> [Required work] Repeat exactly the lines below that lie between the line with "With HSE06 (relaxed in HSE06), we obtain for an" and the line with "Calculations on N-doped amorphous In-Zn-O", counting both of those lines as part of the answer.

> [Source data]
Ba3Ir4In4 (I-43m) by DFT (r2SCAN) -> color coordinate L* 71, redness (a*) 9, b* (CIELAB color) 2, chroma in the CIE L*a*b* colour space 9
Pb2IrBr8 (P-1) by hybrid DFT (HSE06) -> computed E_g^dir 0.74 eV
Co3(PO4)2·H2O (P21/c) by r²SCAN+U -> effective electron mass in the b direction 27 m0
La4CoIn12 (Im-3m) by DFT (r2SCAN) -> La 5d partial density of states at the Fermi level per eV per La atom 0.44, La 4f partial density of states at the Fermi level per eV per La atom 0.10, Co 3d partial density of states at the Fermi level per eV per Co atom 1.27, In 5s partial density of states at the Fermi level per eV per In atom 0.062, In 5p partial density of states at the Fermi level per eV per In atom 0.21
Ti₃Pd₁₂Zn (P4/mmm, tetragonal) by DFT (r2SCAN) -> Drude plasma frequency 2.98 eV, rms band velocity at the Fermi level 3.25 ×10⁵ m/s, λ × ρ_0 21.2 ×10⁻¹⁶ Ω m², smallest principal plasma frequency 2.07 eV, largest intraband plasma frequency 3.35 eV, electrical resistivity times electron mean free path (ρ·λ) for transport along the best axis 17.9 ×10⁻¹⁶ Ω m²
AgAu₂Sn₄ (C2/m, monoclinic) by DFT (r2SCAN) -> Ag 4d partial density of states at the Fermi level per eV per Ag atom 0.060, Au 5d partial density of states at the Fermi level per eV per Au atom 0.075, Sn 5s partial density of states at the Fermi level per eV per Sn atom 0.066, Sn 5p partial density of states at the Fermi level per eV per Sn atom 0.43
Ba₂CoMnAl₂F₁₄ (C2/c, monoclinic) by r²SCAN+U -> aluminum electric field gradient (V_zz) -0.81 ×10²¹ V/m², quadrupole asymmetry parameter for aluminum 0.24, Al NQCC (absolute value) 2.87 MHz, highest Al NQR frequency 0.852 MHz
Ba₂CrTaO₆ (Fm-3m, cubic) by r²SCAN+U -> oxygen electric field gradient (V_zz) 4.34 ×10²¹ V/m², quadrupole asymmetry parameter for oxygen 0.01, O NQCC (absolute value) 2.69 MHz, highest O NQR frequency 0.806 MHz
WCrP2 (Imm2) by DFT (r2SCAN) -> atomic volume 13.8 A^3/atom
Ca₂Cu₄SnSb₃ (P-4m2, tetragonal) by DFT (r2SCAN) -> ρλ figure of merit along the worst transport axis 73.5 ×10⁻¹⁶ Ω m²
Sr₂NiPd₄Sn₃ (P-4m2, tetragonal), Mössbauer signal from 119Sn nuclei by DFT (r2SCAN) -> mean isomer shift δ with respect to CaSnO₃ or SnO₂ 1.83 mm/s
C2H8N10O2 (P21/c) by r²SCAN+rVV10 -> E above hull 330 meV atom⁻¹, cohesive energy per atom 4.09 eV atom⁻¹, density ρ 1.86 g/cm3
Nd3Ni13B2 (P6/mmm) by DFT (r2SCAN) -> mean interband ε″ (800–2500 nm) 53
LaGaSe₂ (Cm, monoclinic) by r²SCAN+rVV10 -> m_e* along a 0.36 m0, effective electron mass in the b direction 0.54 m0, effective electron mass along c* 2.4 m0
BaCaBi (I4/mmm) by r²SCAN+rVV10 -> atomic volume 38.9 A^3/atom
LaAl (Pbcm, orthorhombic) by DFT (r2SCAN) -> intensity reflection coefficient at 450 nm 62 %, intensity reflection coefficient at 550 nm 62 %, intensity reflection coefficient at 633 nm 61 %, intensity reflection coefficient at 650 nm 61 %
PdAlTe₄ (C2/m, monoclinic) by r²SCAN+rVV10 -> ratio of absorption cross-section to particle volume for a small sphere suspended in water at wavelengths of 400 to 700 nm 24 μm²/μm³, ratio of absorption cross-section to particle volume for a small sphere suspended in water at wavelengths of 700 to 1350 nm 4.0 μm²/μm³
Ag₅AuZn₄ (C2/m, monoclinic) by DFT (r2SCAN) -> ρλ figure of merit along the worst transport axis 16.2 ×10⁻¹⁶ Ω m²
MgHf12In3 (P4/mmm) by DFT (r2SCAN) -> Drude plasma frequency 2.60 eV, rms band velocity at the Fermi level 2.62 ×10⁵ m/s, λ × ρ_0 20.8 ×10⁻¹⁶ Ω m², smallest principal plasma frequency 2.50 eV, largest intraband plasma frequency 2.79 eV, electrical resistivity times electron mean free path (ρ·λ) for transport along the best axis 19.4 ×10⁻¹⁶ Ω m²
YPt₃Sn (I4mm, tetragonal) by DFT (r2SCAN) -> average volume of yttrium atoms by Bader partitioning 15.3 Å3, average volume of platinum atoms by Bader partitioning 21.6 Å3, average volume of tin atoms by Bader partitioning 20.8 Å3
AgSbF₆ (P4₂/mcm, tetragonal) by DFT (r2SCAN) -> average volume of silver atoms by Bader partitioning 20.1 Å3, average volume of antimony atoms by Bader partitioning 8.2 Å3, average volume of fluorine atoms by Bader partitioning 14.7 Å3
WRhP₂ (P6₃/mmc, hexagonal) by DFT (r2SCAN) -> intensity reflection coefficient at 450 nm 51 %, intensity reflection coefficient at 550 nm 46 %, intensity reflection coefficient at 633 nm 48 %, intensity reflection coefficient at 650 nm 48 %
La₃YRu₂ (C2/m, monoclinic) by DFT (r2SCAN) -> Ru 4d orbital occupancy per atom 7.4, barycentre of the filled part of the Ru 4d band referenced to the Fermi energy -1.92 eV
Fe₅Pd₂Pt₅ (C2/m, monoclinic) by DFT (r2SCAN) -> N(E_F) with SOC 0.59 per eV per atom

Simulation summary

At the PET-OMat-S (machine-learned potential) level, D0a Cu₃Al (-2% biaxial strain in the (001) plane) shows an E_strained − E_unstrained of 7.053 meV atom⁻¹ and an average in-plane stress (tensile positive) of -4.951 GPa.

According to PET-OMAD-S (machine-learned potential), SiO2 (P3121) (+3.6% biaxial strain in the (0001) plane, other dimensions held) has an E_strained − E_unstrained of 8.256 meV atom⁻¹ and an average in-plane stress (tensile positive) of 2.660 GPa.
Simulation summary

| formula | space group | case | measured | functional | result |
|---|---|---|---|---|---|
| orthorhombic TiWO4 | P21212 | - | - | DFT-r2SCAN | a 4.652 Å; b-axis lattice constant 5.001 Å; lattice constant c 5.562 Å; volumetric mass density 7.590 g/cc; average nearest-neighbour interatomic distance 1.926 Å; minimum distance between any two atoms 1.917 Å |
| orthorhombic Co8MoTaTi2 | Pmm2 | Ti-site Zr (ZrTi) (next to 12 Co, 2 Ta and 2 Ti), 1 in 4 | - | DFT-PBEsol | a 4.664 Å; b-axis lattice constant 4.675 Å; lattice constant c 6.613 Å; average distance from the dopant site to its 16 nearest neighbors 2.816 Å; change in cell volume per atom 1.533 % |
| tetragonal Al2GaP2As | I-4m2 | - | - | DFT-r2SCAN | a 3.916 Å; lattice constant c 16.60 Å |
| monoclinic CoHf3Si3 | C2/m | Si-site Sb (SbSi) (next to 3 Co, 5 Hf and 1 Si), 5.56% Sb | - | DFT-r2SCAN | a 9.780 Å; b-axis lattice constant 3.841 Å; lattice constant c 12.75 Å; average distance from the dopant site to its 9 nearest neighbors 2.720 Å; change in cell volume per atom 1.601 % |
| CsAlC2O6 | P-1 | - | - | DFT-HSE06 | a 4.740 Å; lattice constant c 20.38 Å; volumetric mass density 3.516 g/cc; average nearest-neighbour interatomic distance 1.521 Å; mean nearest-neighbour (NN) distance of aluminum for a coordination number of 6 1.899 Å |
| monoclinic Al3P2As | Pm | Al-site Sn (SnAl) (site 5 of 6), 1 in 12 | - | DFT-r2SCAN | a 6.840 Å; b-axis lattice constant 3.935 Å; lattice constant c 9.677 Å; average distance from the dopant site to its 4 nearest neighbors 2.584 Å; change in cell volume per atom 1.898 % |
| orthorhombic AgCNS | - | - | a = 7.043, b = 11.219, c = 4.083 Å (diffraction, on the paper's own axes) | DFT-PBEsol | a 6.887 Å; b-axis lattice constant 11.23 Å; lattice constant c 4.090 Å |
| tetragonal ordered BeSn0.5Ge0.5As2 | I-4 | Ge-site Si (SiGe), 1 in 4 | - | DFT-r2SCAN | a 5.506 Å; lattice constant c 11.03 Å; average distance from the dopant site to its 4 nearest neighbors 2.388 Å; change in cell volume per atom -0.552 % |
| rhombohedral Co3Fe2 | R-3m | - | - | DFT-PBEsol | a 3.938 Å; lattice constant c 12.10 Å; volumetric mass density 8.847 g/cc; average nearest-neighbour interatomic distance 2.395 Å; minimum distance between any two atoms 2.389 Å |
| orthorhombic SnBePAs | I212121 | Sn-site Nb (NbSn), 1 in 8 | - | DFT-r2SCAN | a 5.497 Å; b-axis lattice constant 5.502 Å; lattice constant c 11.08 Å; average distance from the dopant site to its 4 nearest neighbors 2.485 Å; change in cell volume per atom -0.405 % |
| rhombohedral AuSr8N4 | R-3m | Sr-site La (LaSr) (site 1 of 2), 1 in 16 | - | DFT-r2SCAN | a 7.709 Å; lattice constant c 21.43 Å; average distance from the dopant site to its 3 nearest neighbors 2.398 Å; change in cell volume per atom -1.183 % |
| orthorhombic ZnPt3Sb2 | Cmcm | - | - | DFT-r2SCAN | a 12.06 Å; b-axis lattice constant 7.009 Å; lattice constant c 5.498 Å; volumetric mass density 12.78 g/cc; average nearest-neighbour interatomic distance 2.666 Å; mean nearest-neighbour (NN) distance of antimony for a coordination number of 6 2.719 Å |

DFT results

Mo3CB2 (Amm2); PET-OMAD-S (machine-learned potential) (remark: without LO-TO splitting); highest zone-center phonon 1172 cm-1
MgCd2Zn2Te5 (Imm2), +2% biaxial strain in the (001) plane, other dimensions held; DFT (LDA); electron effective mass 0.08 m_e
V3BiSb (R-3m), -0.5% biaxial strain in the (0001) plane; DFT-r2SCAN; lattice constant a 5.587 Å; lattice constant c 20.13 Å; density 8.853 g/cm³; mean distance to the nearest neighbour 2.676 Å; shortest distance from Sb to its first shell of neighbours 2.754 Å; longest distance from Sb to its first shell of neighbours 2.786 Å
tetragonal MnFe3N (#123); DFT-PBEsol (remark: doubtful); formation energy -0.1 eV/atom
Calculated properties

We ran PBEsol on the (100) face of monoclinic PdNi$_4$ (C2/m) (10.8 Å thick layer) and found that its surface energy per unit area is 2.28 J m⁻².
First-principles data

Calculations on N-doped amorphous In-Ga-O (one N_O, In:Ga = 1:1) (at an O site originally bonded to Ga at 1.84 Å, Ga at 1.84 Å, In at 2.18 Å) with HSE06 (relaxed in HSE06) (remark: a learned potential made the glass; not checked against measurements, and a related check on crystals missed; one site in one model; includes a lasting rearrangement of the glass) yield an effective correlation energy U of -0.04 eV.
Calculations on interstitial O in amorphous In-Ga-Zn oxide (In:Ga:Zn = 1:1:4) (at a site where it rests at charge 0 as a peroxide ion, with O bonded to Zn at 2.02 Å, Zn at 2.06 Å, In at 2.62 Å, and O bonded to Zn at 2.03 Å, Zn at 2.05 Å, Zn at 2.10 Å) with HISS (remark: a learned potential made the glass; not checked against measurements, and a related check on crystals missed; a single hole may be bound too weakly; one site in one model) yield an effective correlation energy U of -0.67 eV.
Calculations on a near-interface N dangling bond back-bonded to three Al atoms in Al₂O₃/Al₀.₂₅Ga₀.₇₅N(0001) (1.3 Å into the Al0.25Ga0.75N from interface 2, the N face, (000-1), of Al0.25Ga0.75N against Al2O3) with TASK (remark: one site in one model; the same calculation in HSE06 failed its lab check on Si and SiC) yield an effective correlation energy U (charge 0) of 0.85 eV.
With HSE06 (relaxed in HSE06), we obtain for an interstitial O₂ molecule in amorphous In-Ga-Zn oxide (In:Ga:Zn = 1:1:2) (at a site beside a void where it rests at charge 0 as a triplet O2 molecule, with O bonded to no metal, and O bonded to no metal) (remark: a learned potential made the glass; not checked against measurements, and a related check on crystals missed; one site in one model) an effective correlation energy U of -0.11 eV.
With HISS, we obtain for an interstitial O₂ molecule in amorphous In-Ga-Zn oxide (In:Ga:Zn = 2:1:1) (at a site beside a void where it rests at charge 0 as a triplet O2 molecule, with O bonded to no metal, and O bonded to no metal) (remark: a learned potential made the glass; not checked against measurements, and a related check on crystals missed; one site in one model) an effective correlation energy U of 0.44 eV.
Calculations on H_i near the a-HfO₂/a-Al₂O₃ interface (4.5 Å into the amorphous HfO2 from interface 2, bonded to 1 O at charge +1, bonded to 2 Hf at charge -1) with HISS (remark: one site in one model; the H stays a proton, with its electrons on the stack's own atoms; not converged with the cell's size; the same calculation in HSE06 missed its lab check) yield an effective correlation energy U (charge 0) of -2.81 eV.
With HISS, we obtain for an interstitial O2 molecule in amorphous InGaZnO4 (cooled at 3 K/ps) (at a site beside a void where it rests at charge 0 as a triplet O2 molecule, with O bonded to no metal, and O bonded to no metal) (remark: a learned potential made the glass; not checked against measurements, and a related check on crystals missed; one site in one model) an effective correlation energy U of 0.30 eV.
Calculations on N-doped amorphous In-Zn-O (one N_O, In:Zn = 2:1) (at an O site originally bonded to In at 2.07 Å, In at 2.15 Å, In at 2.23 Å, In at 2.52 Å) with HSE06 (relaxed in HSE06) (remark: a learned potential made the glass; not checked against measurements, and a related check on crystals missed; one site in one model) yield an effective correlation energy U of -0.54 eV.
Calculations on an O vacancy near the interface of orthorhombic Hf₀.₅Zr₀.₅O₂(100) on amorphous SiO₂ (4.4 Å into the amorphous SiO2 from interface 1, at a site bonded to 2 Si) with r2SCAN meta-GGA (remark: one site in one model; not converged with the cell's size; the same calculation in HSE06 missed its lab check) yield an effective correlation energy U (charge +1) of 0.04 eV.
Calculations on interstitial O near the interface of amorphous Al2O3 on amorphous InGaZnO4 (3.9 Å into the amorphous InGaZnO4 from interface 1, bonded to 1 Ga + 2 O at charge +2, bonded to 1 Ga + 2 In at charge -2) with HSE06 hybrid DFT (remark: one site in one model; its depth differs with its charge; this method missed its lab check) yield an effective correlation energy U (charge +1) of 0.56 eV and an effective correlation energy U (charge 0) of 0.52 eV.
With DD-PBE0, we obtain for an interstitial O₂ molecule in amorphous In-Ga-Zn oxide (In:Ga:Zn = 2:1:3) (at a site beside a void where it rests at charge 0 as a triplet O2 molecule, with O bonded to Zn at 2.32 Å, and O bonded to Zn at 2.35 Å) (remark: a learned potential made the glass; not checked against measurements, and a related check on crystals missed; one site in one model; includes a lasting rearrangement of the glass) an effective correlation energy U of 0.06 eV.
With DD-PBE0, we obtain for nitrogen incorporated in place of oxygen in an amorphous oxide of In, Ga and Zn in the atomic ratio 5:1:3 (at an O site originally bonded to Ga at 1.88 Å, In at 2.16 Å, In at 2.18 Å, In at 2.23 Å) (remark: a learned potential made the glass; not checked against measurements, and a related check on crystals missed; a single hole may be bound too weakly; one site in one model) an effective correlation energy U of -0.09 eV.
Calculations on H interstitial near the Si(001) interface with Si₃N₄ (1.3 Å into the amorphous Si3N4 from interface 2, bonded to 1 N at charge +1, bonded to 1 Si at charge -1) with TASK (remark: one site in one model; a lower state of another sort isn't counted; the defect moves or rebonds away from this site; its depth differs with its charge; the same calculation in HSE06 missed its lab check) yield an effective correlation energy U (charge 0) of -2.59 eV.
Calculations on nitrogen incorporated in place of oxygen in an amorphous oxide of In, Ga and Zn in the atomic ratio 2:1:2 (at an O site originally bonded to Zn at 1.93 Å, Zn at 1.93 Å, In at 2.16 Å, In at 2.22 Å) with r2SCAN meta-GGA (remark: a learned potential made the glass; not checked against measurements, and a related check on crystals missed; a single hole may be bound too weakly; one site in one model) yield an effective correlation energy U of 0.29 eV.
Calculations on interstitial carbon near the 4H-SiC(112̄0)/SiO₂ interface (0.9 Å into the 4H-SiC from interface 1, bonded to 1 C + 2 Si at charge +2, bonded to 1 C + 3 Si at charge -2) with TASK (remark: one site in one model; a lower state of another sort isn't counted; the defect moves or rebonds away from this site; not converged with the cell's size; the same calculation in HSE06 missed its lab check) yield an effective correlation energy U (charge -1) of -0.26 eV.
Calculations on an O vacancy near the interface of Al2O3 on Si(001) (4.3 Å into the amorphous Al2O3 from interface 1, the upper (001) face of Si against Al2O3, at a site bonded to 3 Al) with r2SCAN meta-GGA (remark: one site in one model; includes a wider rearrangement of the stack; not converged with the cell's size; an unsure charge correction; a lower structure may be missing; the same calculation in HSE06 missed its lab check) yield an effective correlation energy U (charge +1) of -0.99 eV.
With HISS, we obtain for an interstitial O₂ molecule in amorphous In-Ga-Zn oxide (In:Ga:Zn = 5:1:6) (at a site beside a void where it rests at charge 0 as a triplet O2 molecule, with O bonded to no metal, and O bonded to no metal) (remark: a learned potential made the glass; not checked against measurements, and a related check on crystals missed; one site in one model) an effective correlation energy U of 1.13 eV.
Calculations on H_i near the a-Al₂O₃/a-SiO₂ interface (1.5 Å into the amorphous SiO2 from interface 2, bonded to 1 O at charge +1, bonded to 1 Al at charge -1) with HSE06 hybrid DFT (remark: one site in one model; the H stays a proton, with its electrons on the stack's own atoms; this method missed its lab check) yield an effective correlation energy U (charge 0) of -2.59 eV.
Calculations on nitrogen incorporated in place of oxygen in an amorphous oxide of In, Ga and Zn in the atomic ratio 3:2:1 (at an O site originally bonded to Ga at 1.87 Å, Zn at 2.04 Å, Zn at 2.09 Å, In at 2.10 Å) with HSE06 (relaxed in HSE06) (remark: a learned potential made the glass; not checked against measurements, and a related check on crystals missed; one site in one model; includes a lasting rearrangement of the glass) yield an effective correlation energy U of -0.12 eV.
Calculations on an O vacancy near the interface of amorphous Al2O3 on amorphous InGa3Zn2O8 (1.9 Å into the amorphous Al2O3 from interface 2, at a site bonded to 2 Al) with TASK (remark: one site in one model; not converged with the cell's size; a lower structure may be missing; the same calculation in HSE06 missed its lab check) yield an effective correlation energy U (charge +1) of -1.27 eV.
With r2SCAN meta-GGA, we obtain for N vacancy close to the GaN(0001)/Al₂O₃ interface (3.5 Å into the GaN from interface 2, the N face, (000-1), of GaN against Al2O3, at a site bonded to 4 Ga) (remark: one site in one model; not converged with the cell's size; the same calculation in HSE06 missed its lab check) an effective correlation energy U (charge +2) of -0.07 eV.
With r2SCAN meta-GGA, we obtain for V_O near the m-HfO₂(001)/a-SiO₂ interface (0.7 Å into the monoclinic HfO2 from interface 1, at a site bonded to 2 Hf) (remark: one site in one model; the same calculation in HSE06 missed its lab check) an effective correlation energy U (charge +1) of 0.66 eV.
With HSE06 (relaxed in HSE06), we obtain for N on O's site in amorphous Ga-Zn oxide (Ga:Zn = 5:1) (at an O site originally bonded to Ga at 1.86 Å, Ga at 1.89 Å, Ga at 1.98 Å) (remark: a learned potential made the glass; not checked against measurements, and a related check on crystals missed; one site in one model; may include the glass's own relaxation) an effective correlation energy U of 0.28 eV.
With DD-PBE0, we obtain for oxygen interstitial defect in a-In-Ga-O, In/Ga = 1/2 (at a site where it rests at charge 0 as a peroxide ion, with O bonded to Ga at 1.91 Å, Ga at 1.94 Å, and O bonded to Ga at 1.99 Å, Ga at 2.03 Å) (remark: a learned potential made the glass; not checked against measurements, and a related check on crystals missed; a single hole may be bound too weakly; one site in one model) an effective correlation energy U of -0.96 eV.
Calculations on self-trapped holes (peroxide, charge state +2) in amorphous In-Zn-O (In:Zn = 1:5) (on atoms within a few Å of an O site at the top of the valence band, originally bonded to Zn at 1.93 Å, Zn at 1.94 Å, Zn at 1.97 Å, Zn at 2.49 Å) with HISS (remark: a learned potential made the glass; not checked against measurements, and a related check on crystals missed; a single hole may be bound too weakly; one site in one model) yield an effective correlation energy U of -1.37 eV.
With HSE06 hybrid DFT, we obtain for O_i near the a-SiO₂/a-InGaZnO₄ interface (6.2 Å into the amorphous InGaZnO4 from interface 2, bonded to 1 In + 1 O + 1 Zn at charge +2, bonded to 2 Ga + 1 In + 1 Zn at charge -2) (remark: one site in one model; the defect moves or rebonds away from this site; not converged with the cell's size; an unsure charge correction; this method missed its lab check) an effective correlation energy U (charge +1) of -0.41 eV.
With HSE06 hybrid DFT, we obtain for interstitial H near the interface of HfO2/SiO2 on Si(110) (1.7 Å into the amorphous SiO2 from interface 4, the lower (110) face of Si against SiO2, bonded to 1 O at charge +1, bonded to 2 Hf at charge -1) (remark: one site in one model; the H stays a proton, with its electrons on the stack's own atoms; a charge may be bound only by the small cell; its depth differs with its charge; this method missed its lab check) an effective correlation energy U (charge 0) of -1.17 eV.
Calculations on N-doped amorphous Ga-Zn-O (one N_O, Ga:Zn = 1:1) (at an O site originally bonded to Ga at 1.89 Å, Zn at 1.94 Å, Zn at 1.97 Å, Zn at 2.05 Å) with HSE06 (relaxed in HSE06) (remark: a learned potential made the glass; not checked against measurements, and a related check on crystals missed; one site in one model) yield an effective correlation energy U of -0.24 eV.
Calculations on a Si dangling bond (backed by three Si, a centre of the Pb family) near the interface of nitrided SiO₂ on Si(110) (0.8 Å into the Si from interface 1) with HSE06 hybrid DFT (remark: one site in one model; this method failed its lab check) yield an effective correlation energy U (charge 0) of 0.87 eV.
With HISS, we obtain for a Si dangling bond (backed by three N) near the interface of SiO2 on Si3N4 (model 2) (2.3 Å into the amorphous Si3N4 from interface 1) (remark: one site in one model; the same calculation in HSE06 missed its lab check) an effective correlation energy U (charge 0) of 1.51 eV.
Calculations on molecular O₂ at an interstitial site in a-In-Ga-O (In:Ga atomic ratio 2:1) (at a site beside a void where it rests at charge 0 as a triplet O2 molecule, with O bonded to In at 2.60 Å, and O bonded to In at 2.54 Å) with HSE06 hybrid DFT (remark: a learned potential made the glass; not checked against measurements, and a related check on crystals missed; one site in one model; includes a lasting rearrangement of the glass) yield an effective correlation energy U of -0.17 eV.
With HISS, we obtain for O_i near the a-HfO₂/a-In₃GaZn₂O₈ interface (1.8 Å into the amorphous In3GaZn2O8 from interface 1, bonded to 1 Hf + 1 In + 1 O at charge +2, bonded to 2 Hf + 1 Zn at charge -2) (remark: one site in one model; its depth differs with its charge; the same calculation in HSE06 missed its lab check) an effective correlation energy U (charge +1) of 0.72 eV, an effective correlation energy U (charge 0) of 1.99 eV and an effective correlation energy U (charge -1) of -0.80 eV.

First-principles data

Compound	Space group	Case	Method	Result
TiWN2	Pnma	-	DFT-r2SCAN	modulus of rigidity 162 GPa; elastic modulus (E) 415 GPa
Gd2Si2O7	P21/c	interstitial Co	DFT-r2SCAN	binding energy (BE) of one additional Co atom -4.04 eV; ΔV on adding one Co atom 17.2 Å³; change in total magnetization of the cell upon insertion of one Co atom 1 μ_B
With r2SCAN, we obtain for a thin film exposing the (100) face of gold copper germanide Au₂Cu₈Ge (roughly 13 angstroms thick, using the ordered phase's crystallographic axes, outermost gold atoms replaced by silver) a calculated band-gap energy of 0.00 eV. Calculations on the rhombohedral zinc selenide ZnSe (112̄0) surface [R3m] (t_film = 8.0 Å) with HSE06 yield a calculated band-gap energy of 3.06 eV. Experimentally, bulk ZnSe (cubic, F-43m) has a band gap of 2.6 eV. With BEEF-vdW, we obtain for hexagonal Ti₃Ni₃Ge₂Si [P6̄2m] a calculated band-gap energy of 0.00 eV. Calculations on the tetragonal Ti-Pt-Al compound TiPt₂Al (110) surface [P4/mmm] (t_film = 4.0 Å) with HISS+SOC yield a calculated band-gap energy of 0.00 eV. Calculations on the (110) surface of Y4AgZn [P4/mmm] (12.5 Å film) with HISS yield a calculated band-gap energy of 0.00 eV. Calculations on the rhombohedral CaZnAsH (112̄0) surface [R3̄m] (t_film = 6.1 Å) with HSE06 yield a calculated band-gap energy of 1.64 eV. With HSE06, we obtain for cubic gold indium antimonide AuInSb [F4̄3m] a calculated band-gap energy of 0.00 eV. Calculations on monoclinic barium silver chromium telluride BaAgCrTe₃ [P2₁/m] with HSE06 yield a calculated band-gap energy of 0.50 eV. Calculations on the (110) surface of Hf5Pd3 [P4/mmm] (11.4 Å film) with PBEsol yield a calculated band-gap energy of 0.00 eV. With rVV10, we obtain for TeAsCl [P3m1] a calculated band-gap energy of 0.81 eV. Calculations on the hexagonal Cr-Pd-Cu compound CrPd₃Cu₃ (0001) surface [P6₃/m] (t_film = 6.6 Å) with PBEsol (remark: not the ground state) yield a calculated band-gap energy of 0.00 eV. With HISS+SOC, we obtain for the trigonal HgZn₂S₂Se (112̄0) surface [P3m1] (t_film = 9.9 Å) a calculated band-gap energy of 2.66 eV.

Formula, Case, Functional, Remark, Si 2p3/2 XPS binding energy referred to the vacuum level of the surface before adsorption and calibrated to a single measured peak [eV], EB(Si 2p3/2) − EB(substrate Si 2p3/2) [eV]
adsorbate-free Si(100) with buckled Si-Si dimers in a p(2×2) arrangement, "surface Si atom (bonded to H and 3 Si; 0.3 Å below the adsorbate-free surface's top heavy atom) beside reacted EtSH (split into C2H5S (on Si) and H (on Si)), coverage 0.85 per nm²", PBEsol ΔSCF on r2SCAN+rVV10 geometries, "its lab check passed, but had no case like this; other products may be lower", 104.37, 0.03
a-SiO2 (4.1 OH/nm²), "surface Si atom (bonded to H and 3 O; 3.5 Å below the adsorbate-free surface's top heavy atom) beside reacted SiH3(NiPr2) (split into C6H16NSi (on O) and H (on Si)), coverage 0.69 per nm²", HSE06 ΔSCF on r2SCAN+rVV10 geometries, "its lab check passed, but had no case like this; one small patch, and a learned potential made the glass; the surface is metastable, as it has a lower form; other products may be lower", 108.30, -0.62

> [Exercise result]
With HSE06 (relaxed in HSE06), we obtain for an interstitial O₂ molecule in amorphous In-Ga-Zn oxide (In:Ga:Zn = 1:1:2) (at a site beside a void where it rests at charge 0 as a triplet O2 molecule, with O bonded to no metal, and O bonded to no metal) (remark: a learned potential made the glass; not checked against measurements, and a related check on crystals missed; one site in one model) an effective correlation energy U of -0.11 eV.
With HISS, we obtain for an interstitial O₂ molecule in amorphous In-Ga-Zn oxide (In:Ga:Zn = 2:1:1) (at a site beside a void where it rests at charge 0 as a triplet O2 molecule, with O bonded to no metal, and O bonded to no metal) (remark: a learned potential made the glass; not checked against measurements, and a related check on crystals missed; one site in one model) an effective correlation energy U of 0.44 eV.
Calculations on H_i near the a-HfO₂/a-Al₂O₃ interface (4.5 Å into the amorphous HfO2 from interface 2, bonded to 1 O at charge +1, bonded to 2 Hf at charge -1) with HISS (remark: one site in one model; the H stays a proton, with its electrons on the stack's own atoms; not converged with the cell's size; the same calculation in HSE06 missed its lab check) yield an effective correlation energy U (charge 0) of -2.81 eV.
With HISS, we obtain for an interstitial O2 molecule in amorphous InGaZnO4 (cooled at 3 K/ps) (at a site beside a void where it rests at charge 0 as a triplet O2 molecule, with O bonded to no metal, and O bonded to no metal) (remark: a learned potential made the glass; not checked against measurements, and a related check on crystals missed; one site in one model) an effective correlation energy U of 0.30 eV.
Calculations on N-doped amorphous In-Zn-O (one N_O, In:Zn = 2:1) (at an O site originally bonded to In at 2.07 Å, In at 2.15 Å, In at 2.23 Å, In at 2.52 Å) with HSE06 (relaxed in HSE06) (remark: a learned potential made the glass; not checked against measurements, and a related check on crystals missed; one site in one model) yield an effective correlation energy U of -0.54 eV.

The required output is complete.